The hundreds of protesters who gathered this afternoon were in support of hunger strikers calling for Suhr’s ouster.

Five people dubbed the #Frisco5 have refrained from eating for 13 days in protest of recent police killings in San Francisco and are calling for Lee to fire police Suhr.

The supporters marched from the Mission Police Station to City Hall this afternoon, pushing the five hunger strikers in wheelchairs, and then gathered in Civic Center Plaza at about 2:30 p.m. while chanting “Fire Chief Suhr!”

The protesters then entered City Hall and stood outside the door to the mayor’s office, where they were told by the mayor’s Director of Violence Prevention Services Diana Oliva-Aroche that Lee was not inside.

Around the same time, Lee posted a photo on Twitter from a meeting with merchants in the city’s Bayview District in support of small businesses.

An hour later, Lee posted a photo of himself touring a homeless shelter on Pier 80.

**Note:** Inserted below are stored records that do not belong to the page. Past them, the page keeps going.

{"formula": "SrB2SiS6", "sg": "P1", "xc": "r2SCAN", "remark": "doubtful", "orientationally averaged effective hole mass (harmonic average) [m₀]": 1.631}
{"formula": "ZnAgGaSe2S", "sg": "P1", "xc": "PBEsol", "remark": "doubtful", "orientationally averaged effective hole mass (harmonic average) [m₀]": 0.897}
{"formula": "B2Al4P3As3", "sg": "P3m1", "xc": "PBEsol", "remark": "doubtful: the gap is so narrow that the bands may be inverted", "orientationally averaged effective hole mass (harmonic average) [m₀]": 0.330}
{"formula": "Cd7S6Se", "sg": "R3m", "xc": "PBEsol+D3(BJ)", "orientationally averaged effective hole mass (harmonic average) [m₀]": 0.362}
{"formula": "BaZn3O4", "sg": "Cmmm", "xc": "HSE12s", "remark": "doubtful", "orientationally averaged effective hole mass (harmonic average) [m₀]": 0.781}
{"formula": "Rb2SrSnTe4", "sg": "I-42m", "xc": "r2SCAN", "orientationally averaged effective hole mass (harmonic average) [m₀]": 1.272}
{"formula": "ordered In0.2Al0.8As0.2P0.2Sb0.6", "sg": "Cm", "xc": "revTPSS", "remark": "doubtful", "orientationally averaged effective hole mass (harmonic average) [m₀]": 0.208}
{"formula": "Rb2SnMg2Te4", "sg": "C2/m", "xc": "MS1", "orientationally averaged effective hole mass (harmonic average) [m₀]": 0.668}
{"formula": "ZnY2GeO6", "sg": "R-3", "xc": "r2SCAN", "remark": "doubtful", "orientationally averaged effective hole mass (harmonic average) [m₀]": 1.608}
{"formula": "Na2HgBr2Cl2", "sg": "Cmmm", "xc": "PBEsol", "remark": "doubtful", "orientationally averaged effective hole mass (harmonic average) [m₀]": 1.044}
{"formula": "ordered Sr0.5Ca1.5GeO4", "sg": "Pm", "xc": "PBEsol+D3(BJ)", "orientationally averaged effective hole mass (harmonic average) [m₀]": 2.148}
{"formula": "ordered Cs2.5Rb0.5Au2I", "sg": "C2/m", "xc": "PBEsol", "remark": "doubtful", "orientationally averaged effective hole mass (harmonic average) [m₀]": 1.043}
{"formula": "AgCuCdSiSe4", "sg": "I-4", "xc": "r2SCAN+D3(BJ)", "orientationally averaged effective hole mass (harmonic average) [m₀]": 0.304}
{"formula": "ordered Mg0.5Zn0.5Se0.375S0.625", "sg": "P1", "xc": "HSE06", "orientationally averaged effective hole mass (harmonic average) [m₀]": 0.550, "VRH shear modulus G [GPa]": 24.00, "modulus of elasticity (Hill average) [GPa]": 63.76, "maximum phonon frequency at Γ (simulation cell) [cm-1]": 355.1, "excess enthalpy over a mechanical mixture of Pna21 MgZnS2 and Pna21 MgZnSe2 [meV per atom]": 2.346, "ν_VRH": 0.328}
{"formula": "MgCa2S3", "sg": "Immm", "xc": "PBEsol", "orientationally averaged effective hole mass (harmonic average) [m₀]": 0.491, "VRH shear modulus G [GPa]": 42.79, "modulus of elasticity (Hill average) [GPa]": 105.4, "ν_VRH": 0.232, "polycrystalline longitudinal elastic wave velocity vl [km/s]": 6.768}
{"formula": "MnC2N2SeS", "sg": "Cm", "xc": "r2SCAN", "remark": "not the ground state; doubtful", "orientationally averaged effective hole mass (harmonic average) [m₀]": 3.402}
{"formula": "Sc2Hf2O7", "sg": "C2/m", "xc": "SCAN", "orientationally averaged effective hole mass (harmonic average) [m₀]": 1.995}
{"formula": "RbLiZrF6", "sg": "P312", "xc": "LDA", "remark": "doubtful", "orientationally averaged effective hole mass (harmonic average) [m₀]": 4.891}
{"formula": "Ba2Ag2S2Se", "sg": "C2/m", "xc": "N12", "remark": "doubtful", "orientationally averaged effective hole mass (harmonic average) [m₀]": 0.619}
{"formula": "AgIrS2", "sg": "R-3m", "xc": "LMBJ", "orientationally averaged effective hole mass (harmonic average) [m₀]": 0.770}
{"formula": "BaSrSn2S4", "sg": "P2/m", "xc": "WC", "remark": "doubtful", "orientationally averaged effective hole mass (harmonic average) [m₀]": 0.445}
{"formula": "K3SbS3", "sg": "R3m", "xc": "MS2", "remark": "doubtful", "orientationally averaged effective hole mass (harmonic average) [m₀]": 3.515}
{"formula": "ordered BaSi0.5Ge0.5Se3", "sg": "C2", "xc": "r2SCAN+rVV10", "orientationally averaged effective hole mass (harmonic average) [m₀]": 1.018}
{"formula": "B2Sc3N5", "sg": "R3m", "xc": "r2SCAN", "orientationally averaged effective hole mass (harmonic average) [m₀]": 6.266}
DFT results

According to DFT (r2SCAN), CuPt-ordered InSb<sub>0.5</sub>As<sub>0.5</sub> (R3m, No. 160) ((0001)-plane biaxial strain: -2.4%) (remark: doubtful) has a D(E) averaged from about 0.2 eV below to about 0.2 eV above E<sub>F</sub> of 0.016 states/eV per atom.
According to DFT (PBE), bcc indium metal has a D(E) averaged from about 0.2 eV below to about 0.2 eV above E<sub>F</sub> of 0.473 states/eV per atom, a C<sub>11</sub> of 33.82 GPa, a C<sub>12</sub> of 34.29 GPa and a C<sub>44</sub> of 9.67 GPa.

Some of the protesters then went into the Board of Supervisors chambers and called for the supervisors to make the mayor fire Suhr. One protester said at the meeting:

“Now is the time to take action. … People are dying literally across the hall, they’re withering away. Are you ready to do something?”

Board president London Breed then called for a recess of the meeting while chanting continued.

During the recess, the supervisors held an impromptu conversation with the demonstrators, and at one point two of the hunger strikers were wheeled to the front of the room, right in front of board President London Breed. Deputies quickly removed them.

Breed assured the crowd that reforms were in the works. “No it’s not enough, and no it’s not perfect,” she said of the progress thus far. “This is not going to happen overnight.”

The protesters had hoped to meet with the mayor and after being unable to find him, headed for the scheduled forum with Suhr.

The demonstrations were spurred by the recent fatal shootings by police officers in San Francisco, including of Mario Woods by several officers in the Bayview District in December. Bystanders captured that shooting on video and it circulated widely on social media.

Felia Sala, a Vallejo resident attending Tuesday’s protest said:

“Technology is taking over and we’re tired of seeing it on video.”

The march from the Mission District to City Hall blocked traffic on many major thoroughfares in The City this afternoon, including Mission Street, Market Street and Van Ness Avenue.